Supplied passage:
Bush arrived here Thursday night to a fresh blast from the Chinese authorities over his rebuke of their human rights practices.

The Chinese Foreign Ministry reacted sharply to Bush's broad critique this week of China's imprisonment of dissidents, suppression of religious liberty and curtailment of free speech. "We firmly oppose any words or acts that interfere in other countries' internal affairs, using human rights and religion and other issues," spokesman Qin Gang said in a statement.

Bush has made clear that he disapproves of the lack of liberty in China, but he made his strongest remarks in Bangkok earlier Thursday, before arriving on Chinese soil. Bush has indicated he does not desire to embarrass the Chinese authorities; he says he is here to cheer on U.S. athletes and to show his "respect" for the Chinese people.

On his first full day in Beijing on Friday morning, Bush helped dedicate a new U.S. Embassy complex and attended a luncheon for some 80 world leaders hosted by Chinese president Hu Jintao at the Great Hall of the People.

The embassy dedication was a festive affair featuring traditional Chinese drummers and a mini-concert by the Gatlin Brothers, country singers who are longtime friends of the Bush family.

Bush did not back away from the remarks he made in Bangkok but offered his views more gently in remarks to an audience of U.S. and Chinese dignitaries gathered at the massive complex.

Problem details:
Using the passage on Bush's visit to Beijing, answer these questions briefly.
(a) Which spokesman issued the Chinese Foreign Ministry's statement?
(b) In which city did Bush make his strongest remarks earlier on Thursday?
(c) Which country singers gave a mini-concert at the embassy dedication?

Information shown:
compound; symmetry; case; theory; result
Sn4RuP4; P1; -; HSE06; "density 5.910 g/cm³; mean distance to the nearest neighbour 2.474 Å; lattice constant a 5.413 Å; lattice constant b 6.134 Å; lattice constant c 6.743 Å; mean distance from Sn to its 4 nearest neighbours 2.578 Å"
monoclinic Bi2O4Sr; C2/m, No. 12; -2% uniaxial strain along [001]; HSE06+D3(BJ); calculated band gap 3.69 eV
cubic AsRhSe; P213, No. 198; -; r2SCAN+D3(BJ); volume 17.5 Å³ per atom
monoclinic Ag3NiPd; P2/m, No. 10; at 4 GPa; MACE-MPA-0 (machine-learned potential); volume 15.6 Å³ per atom
tetragonal BaFNiP; P4/nmm, No. 129; +0.8% biaxial strain in the (001) plane; HSE06; density of states within about 0.2 eV of the Fermi level 0.284 states/eV per atom
tetragonal AlSb2Tl; I-42d, No. 122; on the lattice of AlTlBi2; r²SCAN; "mean distance to the nearest neighbour 2.819 Å; mean distance from the Sb site to its 4 nearest neighbours 2.875 Å"
orthorhombic HfN4Ti2Zr; Pmmm, No. 47; -; PET-MAD-S 1.6 (machine-learned potential); bulk modulus 239 GPa
orthorhombic Ge4SiSn; Imm2, No. 44; at 3 GPa; HSE06; lowest optical phonon at the zone centre (negative if imaginary) 63.23 cm⁻¹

DFT results

compound; space group; theory; superconducting temperature by isotropic Eliashberg theory [K]; lab value
TaNb2GaB4; P-6m2; isotropic Eliashberg theory in PBEsol; 0.5; -
La2SeI; R-3m; isotropic Eliashberg theory in PBEsol; 0.9; -
cubic Laves phase LuAl2; Fd-3m; isotropic Eliashberg theory in PBEsol; 0.2; superconducting temperature 1.02 K (C15 (Cu2Mg type))
YZn5; P6/mmm; isotropic Eliashberg theory in PBEsol; 0.3; -
La3IrPt2Sn3; P-62m; isotropic Eliashberg theory in PBEsol; 0.0; -
Li2Ti4N5; P-3m1; isotropic Eliashberg theory in r²SCAN; 16.9; -
ZrNiAl-type LaPdSn; -; isotropic Eliashberg theory in PBEsol; 0.0; -
Pt7Ag; Fm-3m; isotropic Eliashberg theory in PBEsol; 0.2; -
CaZnB2; R3m; isotropic Eliashberg theory in PBEsol; 2.0; -
NaCaAg2Te4; I4mm; isotropic Eliashberg theory in PBEsol; 0.0; -
titanium aluminum carbide 312 (Ti3AlC2); P63/mmc; isotropic Eliashberg theory in PBEsol; 0.0; -
Zr6PbBi; Pm-3; isotropic Eliashberg theory in PBEsol; 10.6; -
Zr4Cu3; P6/mmm; isotropic Eliashberg theory in PBEsol; 15.6; -
Sr2GaGe; Amm2; isotropic Eliashberg theory in PBEsol; 0.0; -
Sc2GeB2; Cmmm; isotropic Eliashberg theory in PBEsol; 0.6; -
theta-CuGa2; P4/mmm; isotropic Eliashberg theory in PBEsol; 0.1; -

Solution for this exercise:
(a) Qin Gang
(b) Bangkok
(c) The Gatlin Brothers